The Illinois Appellate Court affirmed the trial court's ruling that the insured was only entitled to the actual cost value of his loss, not the replacement cost. Lytle v. Country Mutual Ins. Co., 2015 Ill. App. LEXIS 756 (Sept. 30, 2015).
The insured's home was built around 1903. On June 21, 2011, the insured discovered damage to his home because of a severe storm. He made a claim with his insurer, Country Mutual.
The policy contained a depreciation holdback provision. The provision said the insurer would not pay more than the actual cash value until the actual repair or replacement was complete. If the insured elected to accept actual cash value, he would have one year from the date of the loss to repair or replace the damaged property and request the difference between the actual cash value and the replacement cost.

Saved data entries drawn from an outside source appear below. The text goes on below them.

First-principles data

At the r2SCAN+U level, FFr in Pm-3m, cubic shows a calculated density of 7.59 g cm⁻³.
At the r2SCAN+U level, chrysoberyl-type BeCr2O4 shows a shear modulus of elasticity of 127.4 GPa and an elastic modulus of 321 GPa.
At the DFT (PBE) level, AuLaZn in Pnma, orthorhombic shows an average volume per atom of 23.2 Å³ per atom.
According to r2SCAN meta-GGA, Ba3OsN3 in P63/m has a magnetization M of 0.00 Bohr magnetons per atom.
At the r2SCAN+U level, CrNbO6Tc in P42nm, tetragonal shows an average volume per atom of 11.0 Å³ per atom.
At the HSE06 hybrid DFT level, ClLiO4 in I-4, tetragonal shows a calculated electronic band gap of 8.30 eV.
According to r2SCAN+U, CrF3Tl in I4/mcm, tetragonal has a calculated density of 6.77 g cm⁻³ and an E_compound − E_competing phases of 32 meV per atom.
At the r2SCAN+rVV10 level, Bi2SSe in P3m1, trigonal shows an average volume per atom of 28.8 Å³ per atom.
At the r2SCAN meta-GGA level, Au5K4Sn in Cm, monoclinic (treated as non-magnetic) shows a calculated electronic band gap of 0.00 eV.
At the diffusion Monte Carlo on cohesion (with LDA's fixed nodes, against r2SCAN) level, AsBeLi in P4/nmm, tetragonal shows a DMC correction to E_coh of -0.16 eV atom⁻¹.
According to r2SCAN+U, CoO11P4 in P21/c, monoclinic has an average volume per atom of 13.1 Å³ per atom. Measurements on CoO11P4 (P21/c) find a volume of 12.88 Å³/atom (diffraction).
At the r2SCAN meta-GGA level, Ag2F6InLi in Fm-3m, cubic shows a shear modulus of elasticity of 16.5 GPa and an elastic modulus of 46 GPa.
According to r2SCAN+rVV10, PbSe in P63/mmc, hexagonal has a formation enthalpy of -0.51 eV atom⁻¹. In experiments on PbSe (Fm-3m), the formation enthalpy is -102.9 kJ/mol (298 K).
At the PET-OMat level, YMnPt in P-62m (temperature: 1200) shows an average linear CTE (300–1200 K, MD with a universal MLIP) of 13.4 10⁻⁶/K and a difference between the highest and lowest axial thermal expansion coefficients over 300–1200 K from molecular dynamics with a universal machine-learning potential of 25.5 10⁻⁶/K.
According to r2SCAN meta-GGA, CuC4N3 in Ima2 has a calculated density of 2.24 g cm⁻³, an E_compound − E_competing phases of 432 meV per atom and a cohesive energy of the solid of 5.66 eV atom⁻¹.
At the r2SCAN meta-GGA level, CaO6SrTc2 in Pmc21, orthorhombic shows a maximum local moment m_max of 1.50 Bohr magnetons, a magnetic polarization J of 0.00 T and an energy by which FM order is favored over the best competing order of -283 meV per magnetic atom.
formula  space group  case  method  remark  result  experimental value
Na2ZnSiSe4  I-42m, tetragonal  -  r2SCAN+rVV10  -  total magnetic moment per atom 0.00 Bohr magnetons per atom  -
BaTh3P4  Pm-3m, cubic  wavelength: 633, thickness: 10  GGA-PBEsol  -  lowest plasma energy Ep over electric-field directions 3.92 eV; 633 nm reflectivity 31 %; plasmonic FOM (−Re ε/Im ε) at 633 nm 0.00; lightness L* 64; CIE a* -1; yellowness (b*) -2  -
Al(N3)Cl2  C2/m, monoclinic  -  r2SCAN+rVV10  -  V/N 17.6 Å³/atom  -
HgVO3  P-1  -  r2SCAN+rVV10  or more  mh* along the heaviest direction 50 mₑ  -
NaZnAs  Pca21, orthorhombic  -  HSE  -  theoretical lowest direct bandgap 1.33 eV  -
Mn2Fe2BeB4  Immm, orthorhombic  -  r²SCAN  -  total magnetic moment per atom 0.00 Bohr magnetons per atom  -
LiInSi2O6 clinopyroxene  -  -  r2SCAN, averaged at 300 K  -  avg. mh* 5.02 mₑ  -
Sc2UO6  P-31m, trigonal  -  DD-r2SCANH with spin-orbit coupling  -  theoretical E_gap 3.44 eV  -
AgAuS  Fddd, orthorhombic  -  r2SCAN, of the electrons alone, at long wavelengths  -  refractive index (RI) 3.004; birefringence 0.141  -
Au2Cd  Immm  wavelength: 633, thickness: 10  GGA-PBEsol  -  yellowness (b*) 12; chroma C* 12; integrated solar absorptance A_sol of an optically flat surface 19 %; visible light transmittance of a film 10 nm thick 43 %; bandwidth of hyperbolic dispersion 0.00 eV; reflectance contrast between polarisations at 633 nm 3 points  -
Tl2TeBr6  P4/mnc, tetragonal  -  r2SCAN+rVV10  -  V/N 32.4 Å³/atom  volume 33.10 Å³/atom (diffraction)
MgPdCl5  P-1, triclinic  -  HSE  -  theoretical lowest direct bandgap 0.75 eV  -
MnAgAs  P4/nmm, tetragonal  -  r2SCAN+rVV10  -  electron band mass 0.13 mₑ  -
Ge2As2Se5  P-3m1, trigonal  gap: HSE06, wavelength: 589, thickness: 500  r2SCAN with spin-orbit coupling, by independent particles and with the shift to HSE06's gap, where absorption reaches 1 per μm  -  absorption onset (α = 1 μm⁻¹) with SOC 0.67 eV  -
α-SnS  Pnma, orthorhombic  -  r²SCAN  -  theoretical Kane energy at the minimum direct band gap 2.69 eV; theoretical absorption onset offset E_onset − Eg 0.29 eV  -
CaHg2Ge2  I4/mmm  -  r²SCAN  -  total magnetic moment per atom 0.00 Bohr magnetons per atom  -
AgBiTeI2  P3m1, trigonal  -  vdW-DF3-opt2  -  V/N 36.8 Å³/atom  -
SrGeS2  P21/c, monoclinic  -  r2SCAN+rVV10  -  total magnetic moment per atom 0.00 Bohr magnetons per atom  -
ThB2C  Pmma, orthorhombic  -  GGA-PBEsol  -  total magnetic moment per atom 0.00 Bohr magnetons per atom  -
NbAsS  Immm, orthorhombic  -  r²SCAN  the magnetic order is undecided  total magnetic moment per atom 0.12 Bohr magnetons per atom  -
MnRuAs  Pnma, orthorhombic  -  r²SCAN  -  ΔHf -0.36 eV per atom  -
LaPtSi3  I4mm  -  r²SCAN  -  total magnetic moment per atom 0.00 Bohr magnetons per atom  -
TaGe2  I4/mmm, tetragonal  -  r2SCAN+rVV10  -  ΔHf -0.19 eV per atom  -
CsLuF4  Cmcm, orthorhombic  -  r²SCAN  -  mass density 5.11 g/cc; ΔE vs. competing phases 13 meV atom⁻¹; E_coh 5.34 eV per atom  -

Computed values

formula	system	theory	remark	minimum C-Si-O angle [deg]	max. bond angle C-Si-O [deg]	angle O-Si-O [deg]
gaseous SiMe3(O2CH)⁻	doublet, anion of: (formato)trimethylsilane	ωB97X-D3(BJ)	the ion is at best metastable	90	164	71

{"compound": "CdI2-type SnSe₂", "method": "PET-OMat-S+D3(BJ) (machine-learned potential)", "lowest q = 0 optical phonon frequency ν_opt (minus sign if imaginary) [1/cm]": 118.5}
{"compound": "Ca₃ZnO₄", "space_group": "Cmmm", "system": "-1.6% uniaxial strain along [001]", "method": "DD-RSH-CAM", "computed smallest direct gap [eV]": 6.187}
{"compound": "TaRuN₂", "space_group": "Pmm2", "method": "r²SCAN+SOC", "computed E_gap [eV]": 0.00}
{"compound": "half-Heusler LiCdP", "space_group": "F-43m", "method": "PET-OMAD-S (machine-learned potential)", "formation energy from the elements [eV/atom]": -0.47}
Computed values

| Compound | Symmetry | Case | experimental value | Method | Remark | Result |
|---|---|---|---|---|---|---|
| RuPS | #14 | nitrogen dopant on a sulfur site | - | HSE06 | further charges may be stable | (+/-) charge transition level above the VBM 0.39 eV; (+/-) charge transition level below the CBM 0.85 eV |
| monoclinic hafnium(IV) oxide | #14 | pair made of a carbon dopant on an oxygen site and a zirconium dopant on a hafnium site | - | PBE0 | C_O–Zr_Hf(+6) has rearranged away from the named sites; C_O–Zr_Hf(+6) may not be converged | (6+/4+) charge transition level above the VBM 2.43 eV |
| DyOF (dysprosium oxide fluoride) | #166 | magnesium dopant on a dysprosium site | - | HSE06 | further charges may be stable; 4f levels left out | (0/-) charge transition level above the VBM 1.01 eV; (0/-) charge transition level below the CBM 5.65 eV |
| w-aluminium nitride | - | manganese dopant on an aluminum site | AlN (P63mc): defect level above the valence band = 2.6 eV (for Mn, deep acceptor, photoionization absorption bands) | HSE06 | - | (2+/+) charge transition level above the VBM 0.71 eV; (2+/+) charge transition level below the CBM 4.89 eV; (+/0) charge transition level above the VBM 1.32 eV; (+/0) charge transition level below the CBM 4.28 eV; (0/-) charge transition level above the VBM 2.30 eV; (0/-) charge transition level below the CBM 3.30 eV |
| Pr5Si2O8(SeO3)3F | #2 | praseodymium vacancy, 2i position, fractional coordinates 0.35, 0.47, 0.26 | - | r²SCAN with HSE06 band edges | further charges may be stable; 4f levels left out | (3+/+) charge transition level above the VBM 0.22 eV; (3+/+) charge transition level below the CBM 5.37 eV; (+/-) charge transition level above the VBM 0.94 eV; (+/-) charge transition level below the CBM 4.64 eV; (2-/3-) charge transition level above the VBM 2.23 eV; (2-/3-) charge transition level below the CBM 3.36 eV |
| ordered Hf0.5Zr0.5O2 | #7 | pair made of an yttrium dopant on a zirconium site and the hydrogen interstitial, ordered alloy structure | - | r²SCAN | - | (+/0) charge transition level above the VBM -0.10 eV; (0/2-) charge transition level above the VBM 3.21 eV |
| trirutile-type lithium hexafluorogermanate | - | arsenic dopant on a germanium site | - | r²SCAN with HSE06 band edges | further charges may be stable | (+/-) charge transition level above the VBM 5.33 eV; (+/-) charge transition level below the CBM 3.48 eV |
| HgInAsSe | #160 | arsenic vacancy | - | HSE06 | - | (3+/2+) charge transition level above the VBM 0.18 eV; (3+/2+) charge transition level below the CBM 0.03 eV; (2+/+) charge transition level above the VBM 0.19 eV; (2+/+) charge transition level below the CBM 0.01 eV |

Country Mutual issued to the insured an actual cash value payment of $42,911.84 on August 31, 2011. Country Mutual sent a letter on October 21, 2011, advising the insured that his claim remained open, and Country Mutual was waiting for the work to be completed. A second letter was sent on January 21, 2012, six months before the expiration of the one year period for the repairs to be made.
On April 24, 2012, the insured's adjuster notified Country Mutual that the repairs had come to a standstill because the city required necessary upgrades under its building code. The adjuster suggested a meeting at the construction site with city officials, but Country Mutual never agreed to such a meeting.
When the one year period expired, Country Mutual denied the insured's request for additional payment of the depreciation holdback. The insured filed suit. The trial court granted summary judgment to Country Mutual. The court found that the insured had negotiated a settlement of the actual cash value payment, failed to timely complete repairs, and did not incur any building code upgraded costs. The insured appealed.
The appellate court affirmed. There was no ambiguity in the policy language. The trial court correctly interpreted the clear language of the policy as providing for replacement cost coverage only if actual repairs were completed. It was also undisputed that the insured was paid the actual cost value of the damaged property and had not repaired the property. Accordingly, the insured was not entitled to reimbursement for the depreciation holdback because he did not incur that pecuniary loss.